I believe there is. Tearfund works with its partners worldwide to place children in local foster families where they receive the individual love and care that they need.
In Cambodia our church partner Little Conqueror’s has been able to rescue hundreds of children from the streets of Phnom Penh. Many of the local foster families are extremely poor themselves but by providing a low level of support, such as school fees, they are able to care for an additional child. Little Conqueror’s care workers conduct regular family visits to ensure the welfare of the child. These children can grow up in safe and happy environment, in a loving family.
Jessica is now eleven years old. Her memories of life in the orphanage are distant. She smiles with joy as she walks hand in hand with her parents.
It’s an incredible example of the local church in action, of Christian’s welcoming vulnerable children into their home. With 100 million children worldwide in need of a family it is going to take all of us working together to bring lasting transformation.
Please give today to Tearfund’s work with forgotten children
More Than Conquerors
Abandoned by his alcoholic mother, Peah – who has cerebral palsy – could not speak or walk when Cambodian partner Little Conquerors first met him.

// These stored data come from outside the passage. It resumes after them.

Computed values

RhAl in Pm-3m, silicon incorporated on the rhodium sublattice
functional: DFT (r2SCAN)
remark: not checked against measurements
formation energy above that of the most favorable Si site, at the Rh-rich extreme where the formation energy of a native defect falls to zero: 4.43 eV
formation energy above that of the most favorable Si site, at the Al-rich extreme where the formation energy of a native defect falls to zero: 1.16 eV
formation energy relative to the most stable Si site, at the midpoint of the chemical potential range: 2.80 eV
compound & symmetry & case & method & remark & result \\
\hline
TiSi2 & Fddd & (010) surface, outer planes as cut: Ti/Si/Si/Ti at depths of 0.0/0.7/1.4/2.1 Å, axes: 4.8 × 8.3 × 8.5 Å & rev-vdW-DF2 & not checked against measurements & surface energy (at mid-range chemical potentials) 2.71 J/m2; surface energy (Si-poor limit) 2.67 J/m2; surface energy (Si-rich limit) 2.74 J/m2 \\
layered hexagonal (held flat) AlN with Mg on 4.17% of the cation sites and V on 2.08% of the cation sites & - & stress-free, one quasi-random Al45Mg2VN48 cell & r2SCAN+rVV10 & - & effective coordination number of N 4.7; mean bond length of N 1.948 Å \\
reaction Rh(EtCp)(cod)(g) + 81/2 O3(g) → Rh(s) + 15 CO2(g) + 81/2 O2(g) + 21/2 H2O(g) & - & cod: 1,5-cyclooctadiene & rev-vdW-DF2 & this method missed its lab check, putting depositions too far uphill & electronic reaction energy -136.64 eV; reaction free energy with each gas at 1 bar (200 °C) -153.20 eV; reaction free energy with each gas at 1 bar (300 °C) -156.80 eV; reaction free energy with each gas at 1 bar (400 °C) -160.30 eV \\
hcp Ru(0001)/CsCl-type NiAl(110) interface & - & listed from the bottom up, matched at 11:6 surface cells, strained by up to 1.7%, close-packed rows parallel & GGA-PBEsol & the same calculation in r2SCAN missed its lab check; an idealized interface & work of adhesion (between the lower Ru and the upper NiAl) 4.31 J/m² \\
the reaction Ta(N(CH3)2)5(NH)* → Ta(N(CH3)2)5* + NH* on N-terminated ε-TaN(10-11) & - & - & rev-vdW-DF2 & this method puts whole depositions too far uphill & reaction energy (each species adsorbed separately) -0.66 eV \\
gaseous BeH2 & - & - & PBE0-D3(BJ) & - & Be-H distance (centre to ligand) 1.338 Å; intrinsic atomic orbital charge on the central Be 1.21 e; Bader charge on the central Be 1.69 e \\
zinc-blende GaSb & F-43m & H on Sb's site & HSE & a charge may not be stable; a further charge may be stable & highest stable charge 2 e \\
α-cristobalite SiO₂(101) with 4.9 Q³ silanols per nm² & - & reaction O-H* + MoOCl4 → O-MoOCl3* + HCl, 1.63 nm² cell, gas at 10 Pa & transition-state theory on ωB97M-V//r2SCAN+rVV10 & r2SCAN+rVV10 missed its lab check on sticking probabilities; a lower path may exist & log10 of the net rate per site in s⁻¹, ignoring competing reactions (150 °C) 0.7; log10 of the net rate per site in s⁻¹, ignoring competing reactions (250 °C) 0.5; log10 of the net rate per site in s⁻¹, ignoring competing reactions (350 °C) 0.3; log10 of the net rate per site in s⁻¹, ignoring competing reactions (450 °C) 0.3 \\
Al₂O₃ & R3̄c, no. 167 & corundum-type structure, in biaxial tension in (11-20), equal strains in the plane, free along its normal & GGA-PBEsol & - & mean in-plane true stress (at 0.8% biaxial strain) 3.90 GPa; mean in-plane true stress (at 2% biaxial strain) 9.30 GPa; mean in-plane true stress (at 4% biaxial strain) 17.0 GPa; mean in-plane true stress (at 6% biaxial strain) 23.2 GPa; mean in-plane true stress (at 8% biaxial strain) 27.9 GPa \\
O at an interstitial site in a-InGaZnO₄ & - & at a site where it rests at charge 0 as a peroxide ion, with O bonded to Ga at 1.88 Å, Zn at 1.98 Å, and O bonded to Zn at 2.02 Å, In at 2.45 Å & HISS & a learned potential made the glass; not checked against measurements, and a related check on crystals missed; a single hole may be bound too weakly; one site in one model; includes a lasting rearrangement of the glass & effective correlation energy U -0.41 eV \\
MgO & Fm-3m & in shear on (001) along [110], other stresses relaxed & r²SCAN & - & shortest Mg-O distance (among the unstrained crystal's neighbours, at the highest stress) 2.05 Å; longest Mg-O distance (among the unstrained crystal's neighbours, at the highest stress) 2.30 Å \\
Ni substituting for Si at the metastable form of the coincidence interface of Si-terminated NiSi2(111) with N-terminated TiN(111) & - & one antisite atom per 0.88 nm², matched at 7:12 surface cells, rotated by 10.9°, TiN strained by -2.8% and -2.8% & GGA-PBEsol & not checked against measurements; an idealized interface, with no sites tried inside the TiN; the clean interface may be only metastable & segregation energy from a substitutional site in bulk NiSi2 (negative if bound) (most stable site) 0.51 eV \\
short-circuited Pd/PbTiO₃/Pd heterostructure (tetragonal P4mm film, all layers (001)-oriented) & - & 16 cation planes thick, ending in TiO2 below and PbO above, fcc Pd strained to fit the film, abrupt single-domain model, polarized toward the top interface & PBEsol on r2SCAN+rVV10 geometries & not checked against measurements & out-of-plane electric field in the film (negative if it opposes the polarization) -1.4 MV/cm \\
3C-SiC & F-43m & Cr on Si's site, charge +2, no free-carrier scattering, 1e20 defects/cm³ & PBEsol (partly with r2SCAN force constants) + T-matrix and Boltzmann transport & the same calculation in r2SCAN missed its lab check on dopants that give free carriers; the defect's scattering is probably a little low; from a small supercell, whose images affect the defect strongly & mean phonon-defect scattering rate from the force-constant change alone (2 THz) 0.16 ns⁻¹; mean phonon-defect scattering rate from the force-constant change alone (3 THz) 0.84 ns⁻¹; mean phonon-defect scattering rate from the force-constant change alone (4 THz) 2.7 ns⁻¹; mean phonon-defect scattering rate from the force-constant change alone (6 THz) 12 ns⁻¹; mean phonon-defect scattering rate from the force-constant change alone (8 THz) 34 ns⁻¹; mean phonon-defect scattering rate from the force-constant change alone (12 THz) 71 ns⁻¹ \\
NH₃/GaN(101̄0) adsorption system with a bare substrate & - & coverage 1.01 per nm², intact & r2SCAN+rVV10 & - & net Bader charge on the adsorbate 0.10 e; vacuum level shift on adsorption -0.92 eV \\
the gas-phase dissociation GaH(NH3) → GaH + NH3 & - & - & B2GP-PLYP-D3(BJ)//ωB97X-D3(BJ) & not checked against measurements & bond dissociation energy at 0 K 0.39 eV \\
IrO(CH₂CHCHCH₂)* dissociation to Ir(CH₂CHCHCH₂)* + O* at the (211) surface of iridium & - & - & RPBE//rev-vdW-DF2 & the barrier may be far too high, as the path may not begin at the reactant's lowest pose & activation barrier from the adsorbed reactant 0.73 eV \\
CO⁺ + Fe(CO)₃ + 2e⁻ fragmentation channel of gas-phase Fe(CO)₄ under electron impact & - & - & r2SCAN-D4//ωB97X-D3(BJ) & not checked against measurements; a ground state's spin is unsure & thermochemical threshold energy at 0 K 15.51 eV \\
H–I bond scission of HI* to H* + I* over the Si termination of TaSi₂(101̄2) & - & - & rev-vdW-DF2 & - & I-H distance in the transition state (breaking bond) 1.77 Å; magnitude of the transition state's imaginary frequency (rigid slab) 31 cm-1; net Bader charge on the adsorbate in the transition state -0.22 e; zero-point correction to the forward barrier -0.02 eV \\
HfZrO4 & P-1 & Ti on Hf's site, an ordered alloy & r2SCAN with HSE06 band edges & such peaks were too low in GaN; this method missed its lab check on levels & emission peak if radiative (hole capture at charge -1) 3.12 eV \\
Ga_Mo defect 0.7 Å below the Mo(111) surface & - & - & RPBE on rescaled rev-vdW-DF2 geometries & the same calculation in rev-vdW-DF2 missed its lab check on pure metals & substitution energy (Ga taken from gaseous GaH3 minus 3/2 H2, Mo returned to solid Mo) -1.88 eV; segregation energy (from the like site 5.2 Å deep, negative if this site is favored) -1.09 eV \\
InP & F4̄3m, no. 216 & substitutional Ge solute on the P site at a coherent (111) twin boundary, a rotation twin, charge -1 & PBEsol on rescaled r2SCAN geometries (VASP) & not checked against measurements; uncertain by about 0.005 eV from the potential step across the fault & segregation energy (on the site nearest the fault plane, negative if bound, from the side of the polar fault on which the guest's energy is lower) 0.021 eV; segregation energy (on the lowest site near the fault, negative if bound, from the side of the polar fault on which the guest's energy is lower) 0.009 eV \\
reaction Sc(Me-amd)* + H* → Sc* + HMe-amd* on Al/Sc-terminated Al3Sc(111) & - & HMe-amd: N,N'-dimethylacetamidine, Me-amd: N,N'-dimethylacetamidinate & harmonic transition-state theory on r2SCAN+rVV10//rev-vdW-DF2 & the same calculation in rev-vdW-DF2 missed its lab check on barriers; the saddle is only one stage's, and another may be higher; the barrier may be too low, as DFT didn't follow the whole path; DFT didn't follow the whole path & log10 of the forward rate constant in s⁻¹ (200 °C, per site at unit coverages) -18.0; log10 of the forward rate constant in s⁻¹ (300 °C, per site at unit coverages) -12.9; log10 of the forward rate constant in s⁻¹ (400 °C, per site at unit coverages) -9.3; log10 of the backward rate constant in s⁻¹ (300 °C, per site at unit coverages) 5.6 \\
HfO₂:Be (3.12 cat%) in the monoclinic P21/c phase with compensating V_O on 1.56% of sites & - & stress-free, one quasi-random Hf31BeO63 cell & r²SCAN & not checked against measurements & energy relative to the polar Pca21 phase -65.1 meV per formula unit \\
Calculations on an O atom (bonded to 1 In, 1 Ga and 2 Zn; 3.98 Å from the defect) at interstitial H (charge -1; as H on metal; nearest metals Ga at 1.7 Å, Zn at 1.8 Å, Ga at 3.1 Å, In at 3.4 Å and In at 3.5 Å) in amorphous InGaZnO4 with a low mass density of 4.75 g cm⁻³ with r2SCAN meta-GGA (remark: such values missed their lab check; a learned potential made the glass; usually not the lowest form at this charge) yield an oxygen-17 quadrupolar coupling C_Q of -4.38 MHz and an electric field gradient asymmetry parameter of 0.66.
Intact adsorbed MeSO3H on bare Mo(110) surface (coverage 0.89 per nm²) was studied in r2SCAN on r2SCAN+rVV10 geometries (remark: at best metastable, as a reacted form is lower), where its adsorbate-modified work function equals 3.23 eV.
Within r2SCAN on r2SCAN+rVV10 geometries, intact adsorbed pyrrole on Ir(111) slab with a p(2×2) array of O adatoms in threefold fcc positions (¼ monolayer) (coverage 0.98 per nm²) (remark: a bond of the surface opens) is found to have an adsorbate-modified work function of 4.62 eV.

{"formula": "a-Al₂O₃ with a surface OH coverage of 7.2 per nm²", "case": "reaction O-H* + Hf(NMe2)4 → O-Hf(NMe2)3* + HNMe2 (Hf(NMe2)4 = tetrakis(dimethylamido)hafnium) at a full inhibitor layer of bis(dimethylamino)dimethylsilane (bound by SiMe2(NMe2)2 + H* → SiC4H12N* + C2H7N; 1.8 per nm²), simulation cell cross-section 1.11 nm²", "xc": "ωB97M-V//r2SCAN+rVV10", "remark": "not checked against measurements; one patch of a glass that a learned potential made; the slab has a lower form", "reaction energy (from the separated reactants to the adsorbed products) [eV]": -1.48, "reaction energy (from the separated reactants to the separated products) [eV]": -0.96}
{"formula": "the gas-phase reaction [Mg(NCO)2]2 → 2 Mg(NCO)2", "xc": "a collision-limit estimate on CCSD(T)//PBE0-D3(BJ)", "remark": "not checked against measurements", "log10 of an upper bound on the high-pressure rate constant in s⁻¹ (200 °C)": -5.8, "log10 of an upper bound on the high-pressure rate constant in s⁻¹ (300 °C)": -1.7, "log10 of an upper bound on the high-pressure rate constant in s⁻¹ (400 °C)": 1.1}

Simulation summary

GGA-PBEsol gives hcp Ru(0001) (bottom) / RuSi(110) in the CsCl structure (top) (stacking listed from the bottom, 15:8 coincidence supercell, up to 0.8% strain, close-packed rows aligned) (remark: the same calculation in r2SCAN missed its lab check; an idealized interface) a work of adhesion between the lower Ru and the upper RuSi of 4.42 J m-2.
RPBE predicts that the Ti-terminated rock-salt TiN(111)/fcc Al(111) interface (bottom-up, ≤ 3% lattice strain, aligned close-packed directions) (remark: the same calculation in r2SCAN missed its lab check; an idealized interface) has a work of adhesion Wad of the TiN (lower)/Al (upper) interface of 3.65 J m-2.
GGA-PBEsol gives the Si-terminated fluorite CoSi2(111) / C11b WSi2(110) junction (stacking listed from the bottom, 4:3 coincidence supercell, up to 2.3% strain, close-packed rows aligned) (remark: the same calculation in r2SCAN missed its lab check; an idealized interface) a W_adh for CoSi2 (bottom)/WSi2 (top) of 2.72 J m-2.
GGA-PBEsol gives the coincidence interface of Cu(111) with Si-terminated 3C-SiC(111) (matched at 13:9 surface cells, rotated by 13.9°, SiC strained by -1.4% and -1.4%) (remark: the same calculation in r2SCAN missed its lab check; an idealized interface; its electronic or magnetic state is unsure) a W_adh of 3.70 J m-2.
r²SCAN gives the bcc Ta(110) / hcp Ru(0001) junction (the lowest in energy of 3 small samples, listed from the bottom up, matched at 9:11 surface cells, strained by up to 0.1%, each crystal's close-packed rows turned from the last one's by 5°, with about 25% of the atoms exchanged at random between the two interfacial planes) (remark: this method missed its lab check; the mixing is imposed, and needn't be stable) an adhesion work Wa of Ru on underlying Ta, inclusive of the demixing energy of 5.88 J m-2.
GGA-PBEsol gives the contact between the (111) face of face-centered cubic copper and the (001) face of PdAl in the B20 structure (bottom-up sequence, lattice matching 17:4 (surface cells), largest strain 1.7%, in-plane rotation of close-packed rows 5° per successive crystal) (remark: the same calculation in r2SCAN missed its lab check; an idealized interface) a work of adhesion between the lower Cu and the upper PdAl of 2.47 J m-2.
RPBE predicts that a rock-salt TaC(001) barrier layer of 4 atomic planes between fcc Cu(111) leads (bottom-to-top order, 9:5:9 commensurate interface supercell (surface cells per layer), max. strain 1.3%, layer-to-layer twist of close-packed rows 16°, then 16°, top and bottom electrodes aligned) (remark: the same calculation in r2SCAN missed its lab check; an idealized interface) has a thermodynamic work of adhesion, upper copper on TaC of 1.31 J m-2.
GGA-PBEsol predicts that fcc copper(111) / fcc rhodium(111) (listed from the bottom up, coherent, strained by up to 3.1%, close-packed rows parallel) (remark: the same calculation in r2SCAN missed its lab check; an idealized interface) has a work of adhesion of Rh on Cu of 3.91 J m-2.
r²SCAN predicts that the hcp/hcp interface with Re(0001) ∥ Ru(0001) (bottom-up, ≤ 1% lattice strain, aligned close-packed directions) (remark: this method missed its lab check; an idealized interface) has a work of adhesion of Ru on Re of 5.93 J m-2.
r²SCAN predicts that the bcc W(110) / 3 atomic planes of Ta-terminated rock-salt TaN(111) / bcc W(110) junction (listed from the bottom up, matched at 6:5:6 surface cells, strained by up to 1.3%, each crystal's close-packed rows turned from the last one's by 19° then 19°) (remark: this method missed its lab check; an idealized interface) has a thermodynamic work of adhesion, upper tungsten on TaN of 5.53 J m-2.
r²SCAN gives the N-terminated rock-salt TiN(111) / CsCl-type RuAl(110) junction (bottom-up sequence, lattice matching 10:6 (surface cells), largest strain 1.2%, in-plane rotation of close-packed rows 19° per successive crystal) (remark: this method missed its lab check; an idealized interface; it has moments that may be an artifact) a W_adh for TiN (bottom)/RuAl (top) of 2.76 J m-2.
GGA-PBEsol predicts that the fcc Cu(111) / Y-terminated C15 Al2Y(111) junction (bottom-up sequence, lattice matching 19:4 (surface cells), largest strain 0.4%, in-plane rotation of close-packed rows 23° per successive crystal) (remark: the same calculation in r2SCAN missed its lab check; an idealized interface) has a work of adhesion between the lower Cu and the upper Al2Y of 2.69 J m-2.
GGA-PBEsol predicts that the C54 TiSi2(001) / rock-salt TiN(001) junction (written from lowest layer to highest, supercell of 7:15 surface cells, strained by no more than 1.5%, each crystal's close-packed rows at 2° to those just beneath, a-axis shortest, c-axis longest) (remark: the same calculation in r2SCAN missed its lab check; an idealized interface; a lower structure may exist) has a W_adh for TiSi2 (bottom)/TiN (top) of 1.54 J m-2.
RPBE predicts that the hcp Ru(0001) / Al-terminated θ-CuAl2(110) junction (stacking listed from the bottom, 3:1 coincidence supercell, up to 2.3% strain, close-packed rows aligned) (remark: the same calculation in r2SCAN missed its lab check; an idealized interface) has a work of adhesion between the lower Ru and the upper CuAl2 of 2.92 J m-2.
r²SCAN predicts that the fcc Rh(111) / 1 atomic plane of rock-salt TiN(001) / fcc Rh(111) junction (bottom-to-top order, 16:11:16 commensurate interface supercell (surface cells per layer), max. strain 1.6%, layer-to-layer twist of close-packed rows 4°, then 4°, top electrode twinned with respect to the bottom one) (remark: this method missed its lab check; an idealized interface; it has moments that may be an artifact) has a thermodynamic work of adhesion, upper rhodium on TiN of 2.24 J m-2.
RPBE gives the bcc Mo(110)/C40 VSi2(0001) interface (bottom-up sequence, lattice matching 10:4 (surface cells), largest strain 0.8%, in-plane rotation of close-packed rows 4° per successive crystal) (remark: the same calculation in r2SCAN missed its lab check; an idealized interface) a work of adhesion between the lower Mo and the upper VSi2 of 3.80 J m-2.
r²SCAN predicts that the Re(hcp)/Mo(bcc) interface in the (0001)/(110) orientation (bottom-up sequence, lattice matching 15:14 (surface cells), largest strain 0.7%, in-plane rotation of close-packed rows 11° per successive crystal) (remark: this method missed its lab check; an idealized interface) has a work of adhesion of Mo on Re of 4.84 J m-2.
vdW-DF-cx gives the fcc Rh(111) / one sheet of h-BN / fcc Rh(111) junction (listed from the bottom up, matched at 13:16:13 surface cells, strained by up to 1.8%, each crystal's close-packed rows turned from the last one's by 14° then 14°, the two leads aligned, taking the sheet's zigzag rows) (remark: the same calculation in r2SCAN missed its lab check; an idealized interface; a layer is distorted or partly rebuilt) a work of adhesion (between the h-BN and the upper Rh) of 1.00 J/m².
RPBE predicts that the junction of (111)-oriented fcc copper with (112)-oriented I4/mmm-phase Pt2Si (bottom-up sequence, lattice matching 16:4 (surface cells), largest strain 2.4%, in-plane rotation of close-packed rows 10° per successive crystal) (remark: the same calculation in r2SCAN missed its lab check; an idealized interface) has a work of adhesion between the lower Cu and the upper Pt2Si of 1.77 J m-2.
GGA-PBEsol gives the bcc W(110) / 7 atomic planes of Ta-terminated rock-salt TaN(111) / fcc Cu(111) junction (listed from the bottom up, matched at 10:9:12 surface cells, strained by up to 4.1%, each crystal's close-packed rows turned from the last one's by 0° then 29°) (remark: the same calculation in r2SCAN missed its lab check; an idealized interface; a lower structure may exist) an interfacial work of adhesion between TaN and the underlying W of 6.56 J m-2 and a thermodynamic work of adhesion, upper copper on TaN of 4.15 J m-2.
GGA-PBEsol gives the D022 Al3Nb(112) / 7 atomic planes of N-terminated rock-salt TiN(111) / D022 Al3Nb(112) junction (bottom-to-top order, 3:10:3 commensurate interface supercell (surface cells per layer), max. strain 3.1%, layer-to-layer twist of close-packed rows 28°, then 28°, top and bottom electrodes aligned) (remark: the same calculation in r2SCAN missed its lab check; an idealized interface; a lower structure may exist) a W_adh of the upper Al3Nb on TiN of 3.69 J m-2.
RPBE gives the interface between fcc Cu(111) and CsCl-type RuAl(110) (stacking listed from the bottom, 18:8 coincidence supercell, up to 1.3% strain, close-packed rows aligned) (remark: the same calculation in r2SCAN missed its lab check; an idealized interface) a work of adhesion between the lower Cu and the upper RuAl of 2.43 J m-2.
RPBE gives the hcp Ru(0001) / δ-Ni2Si(010) junction (listed from the bottom up, matched at 11:2 surface cells, strained by up to 1.8%, each crystal's close-packed rows turned from the last one's by 1°) (remark: the same calculation in r2SCAN missed its lab check; an idealized interface) a work of adhesion between the lower Ru and the upper Ni2Si of 3.52 J m-2.
RPBE gives the N-terminated rock-salt TaN(111) / MnP-type NiSi(010) junction (listed from the bottom up, matched at 10:3 surface cells, strained by up to 1.7%, each crystal's close-packed rows turned from the last one's by 7°) (remark: the same calculation in r2SCAN missed its lab check; an idealized interface) a W_adh for TaN (bottom)/NiSi (top) of 0.80 J m-2.
GGA-PBEsol predicts that the bcc Mo(110) / D023 Al3Zr(114) junction (listed from the bottom up, matched at 16:2 surface cells, strained by up to 1.9%, each crystal's close-packed rows turned from the last one's by 15°) (remark: the same calculation in r2SCAN missed its lab check; an idealized interface) has a work of adhesion between the lower Mo and the upper Al3Zr of 3.68 J m-2.
GGA-PBEsol gives the fcc Cu(111) / P63/mmc Al3Ir(11-20) junction (listed from the bottom up, matched at 21:2 surface cells, strained by up to 2.6%, close-packed rows parallel) (remark: the same calculation in r2SCAN missed its lab check; an idealized interface) a work of adhesion between the lower Cu and the upper Al3Ir of 2.72 J m-2.
GGA-PBEsol predicts that the fcc Ir(111) / Ti-terminated C49 TiSi2(010) junction (bottom-up sequence, lattice matching 12:6 (surface cells), largest strain 2.1%, in-plane rotation of close-packed rows 14° per successive crystal) (remark: the same calculation in r2SCAN missed its lab check; an idealized interface) has a work of adhesion between the lower Ir and the upper TiSi2 of 4.50 J m-2.
r²SCAN gives the coincidence interface of Al3Sc(111) with N-terminated WC-type TaN(0001) (1:4 coincidence cell, rotation angle 0°, TaN strained by -1.6% and -1.6%) (remark: this method missed its lab check; an idealized interface; its electronic or magnetic state is unsure; the parted face is only metastable) a W_adh of 5.52 J m-2.
r²SCAN gives the bcc W(110) / C11b WSi2(110) junction (bottom-up sequence, lattice matching 10:4 (surface cells), largest strain 0.5%, in-plane rotation of close-packed rows 5° per successive crystal) (remark: this method missed its lab check; an idealized interface) a work of adhesion between the lower W and the upper WSi2 of 4.71 J m-2.
RPBE predicts that the coincidence interface of Mo(110) with Ta-terminated WC-type TaN(0001) (15:14 coincidence cell, rotation angle 0.4°, TaN strained by 1.4% and -0.7%) (remark: the same calculation in r2SCAN missed its lab check; an idealized interface) has a W_adh of 5.08 J m-2.
RPBE predicts that the bcc Mo(110) / C11b Re2Al(103) junction (stacking listed from the bottom, 6:2 coincidence supercell, up to 2.8% strain, close-packed rows aligned) (remark: the same calculation in r2SCAN missed its lab check; an idealized interface) has a work of adhesion between the lower Mo and the upper Re2Al of 5.14 J m-2.
GGA-PBEsol predicts that the fcc Cu(111) / 1 atomic plane of bcc W(110) / fcc Cu(111) junction (bottom-to-top order, 9:7:9 commensurate interface supercell (surface cells per layer), max. strain 1.7%, layer-to-layer twist of close-packed rows 7°, then 7°, top and bottom electrodes aligned) (remark: the same calculation in r2SCAN missed its lab check; an idealized interface) has a thermodynamic work of adhesion, W/upper Cu interface of 4.33 J m-2.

Now, he shuffles slowly on a walking frame towards his foster father, a huge smile stretching from ear to ear. ‘We love him like our son,’ says his foster father, ‘but without the help of Little Conquerors, we
wouldn’t have been able to cope.’
Thanks to their support, Peah attends a school for children with disabilities and receives physiotherapy.
‘I would like to be a motorbike driver when I grow up,’ he says slowly – as he smiles again.